At the Gaurdian UK Wimbledon 2010 Blog, Xan Brooks, a Guardian UK associate editor, is writing the days events in short blog style posts that go up on the web page in real time. There's a story developing over at Court 18, one of the "off-broadway" venues at the world's oldest tennis tournament; a match between John Isner and Nicolas Mahut is entering the second hour of a tie breaking fifth set in a match that began the day before and was called due to darkness...
Xan Brooks writes:
"4.05pm: The Isner-Mahut battle is a bizarre mix of the gripping and the deadly dull. It's tennis's equivalent of Waiting For Godot, in which two lowly journeymen comedians are forced to remain on an outside court until hell freezes over and the sun falls from the sky. Isner and Mahut are dying a thousand deaths out there on Court 18 and yet nobody cares, because they're watching the football. So the players stand out on their baseline and belt aces past each-other in a fifth set that has already crawled past two hours. They are now tied at 18-games apiece.
On and on they go. Soon they will sprout beards and their hair will grow down their backs, and their tennis whites will yellow and then rot off their bodies. And still they will stand out there on Court 18, belting aces and listening as the umpire calls the score. Finally, I suppose, one of them will die."
I read on, and on at the Wimbledon 2010 live blog... nothing can beat the hilarious post above reprinted by Allen Wood at Joy of Sox - but quite a while later, this bit of inspiration evolves...
"7.20pm: And so this match goes on and on, on and on. Somewhere along the way, the players have mislaid their names. The man who was once Mahut is now a string-bag of offal. The man who was Isner is a parched piece of cow-hide. The surviving members of the audience don't seem to care who wins. They just cheer and applaud whoever looks likely to make a breakthrough and bring this nightmare to a close. Invariably they are disappointed.
The offal looks fresher, possesses a piercing backhand and still throws itself about the court on occasion. But the cow-hide can serve and has the advantage of going ahead by one game and forcing the offal to catch-up. This the offal is only too happy to do. It hits a backhand down the line and then follows that up with an ace, and the score now stands at 45 games apiece."
A few posts later:
"7.45pm: What happens if we steal their rackets? If we steal their rackets, the zombies can no longer hit their aces and thump their backhands and keep us all prisoner on Court 18. I'm shocked that this is only occurring to me now. Will nobody run onto the court and steal their rackets? Are they all too scared of the zombies' clutching claws and gore-stained teeth? Steal their rackets and we can all go home. Who's with me? Steal their rackets and then run for the tube.
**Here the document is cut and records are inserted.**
Cs3Sc5In10S24 (space group Pbca)
functional: ML-r²SCAN
formation energy: -1.31 eV per atom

## CeHf7O16 (P-1)
ML-r2SCAN results
mean polar LO phonon energy: 73.0 meV

## Sr2ScTaO6 (P21/c)
ML-r2SCAN results
mean polar LO phonon energy: 75.1 meV

## Sr4In4Ga2O13 (Iba2)
ML-r2SCAN results
mean polar LO phonon energy: 51.9 meV

## CdAl2Te4 (Fd-3m)
ML-r2SCAN results
mean polar LO phonon energy: 29.6 meV

## MgSn(PO4)2 (C2/m)
ML-r2SCAN results
mean polar LO phonon energy: 69.2 meV

## Rb2GeF6 (P4_2/mnm)
ML-r2SCAN results
mean polar LO phonon energy: 30.2 meV

## AcLu2Al3Ga2O12 (R3)
ML-r2SCAN results
mean polar LO phonon energy: 69.0 meV

## CsGdSiS4 (P2_12_12_1)
ML-r2SCAN+rVV10 and r2SCAN results
mean polar LO phonon energy: 25.0 meV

Values estimated by a neural network for real and hypothetical materials (not simulated directly)

Ba3IrO5 (C2/m) was studied in ML-r2SCAN, where its predicted energy band gap equals 0.17 eV. Within ML-HSE06 with spin–orbit coupling, the interface of InAs with Al0.875Ga0.125As0.0625Sb0.9375 grown on GaSb(110) (remark: this method failed a lab check) is found to have a hole barrier from the first layer into the second layer of -0.24 eV.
Estimates, from a fitted model

ML-estimated elastic constant C44 [gigapascals]
CeMn6Al6: 78
InAsS4: 19.4
Ca3.9Cd0.1Mn3B3CO15: 42.5
Mn2.1Sn1.9: 43.8
SiP3 (space group R-3m): 39.0
ZnCrCo: 100
V0.01La0.99: 13.7
Nb2Al2: 89
NbCoPd: 101
Zn0.14Cu0.86CrFeO4: 78
Pr2Hf1.66Ce0.34O7: 82
Cu0.99Au0.01: 76
SrICl (space group P4/nmm): 13.6
MoWFe: 103
Ba12ZnIr3O19: 39.3
P2PbS6: 15.6
Dy2Ti2Se7: 26.3
F2: 1.66
MoF8: 6.0
AlMnGa2: 55
FeCuSc: 49.4
Na2V3O8: 28.8
NI3 (space group R-3): 5.9
Er2Ti2Fe2WO13: 69
Ti0.8Zr0.2B1.97: 257
Ti0.98Zr0.02O2: 99
Br3Zn: 5.2
EuTi0.88Nb0.12O3: 103
CoF21Fe2Ga4: 42.4
VSi13: 65
Rb0.9K0.1F: 9.4
HfO (hafnium monoxide): 139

Neural-network predictions for real and hypothetical materials.

Compound	Symmetry	Functional	Bulk modulus B [GPa]
La3UGe3	R3c	ML-r²SCAN	59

# Neural-network predictions for real and hypothetical materials

crystal; functional; contact potential difference Φ(film) − Φ(substrate) [eV]
LaMg3(100) (Fm-3m) on top of Ni3Sn4(001) (C2/m), lattice match 4; ML-r2SCAN+rVV10; -1.18
Fm-3m Cu(100) on Fd-3m TiW(100) [bcc (100)]; ML-r2SCAN+rVV10; 0.79
SrTl(110) (Pm-3m) on top of Cu3Ge(100) (Pmmn), lattice match 4; ML-r2SCAN+rVV10; -1.69
Zr3Si(100) (P42/n) on top of RuO2(110) (P42/mnm); ML-r2SCAN+rVV10; -2.02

It's 48-48. What further incentive do you need?"
"8pm: Don't look now but I think the cow-hide has officially expired. John Isner stands at the baseline. He is facing the right way but he is no longer moving and the string-bag of offal peppers him with aces left and right to bring the score to 50-50. But Cow Hide is still facing the right way and that says something. And he is still vertical, and that says something too. What it says, unfortunately, is that the match is not quite over yet."
Xan Brooks is like a dieing fish, out of water and on the beach, his breaths of inspiration are getting shorter and shorter, his attempt to power through now fading, and a tide is creeping in that threatens to swallow him away. Luckily the match is suspended due to darkness, again... No one notices as a comatose commentator drifts away on a blissful ebbing tide.
Image Credit: GulfNews.com/AFP
(The match begins again the next day tied 6-4, 3-6, 6-7, 7-6, 59-59. 11 games later it finally ends, John Isner prevails in the longest match ever played anywhere: 6-4, 3-6, 6-7, 7-6, 70-68.)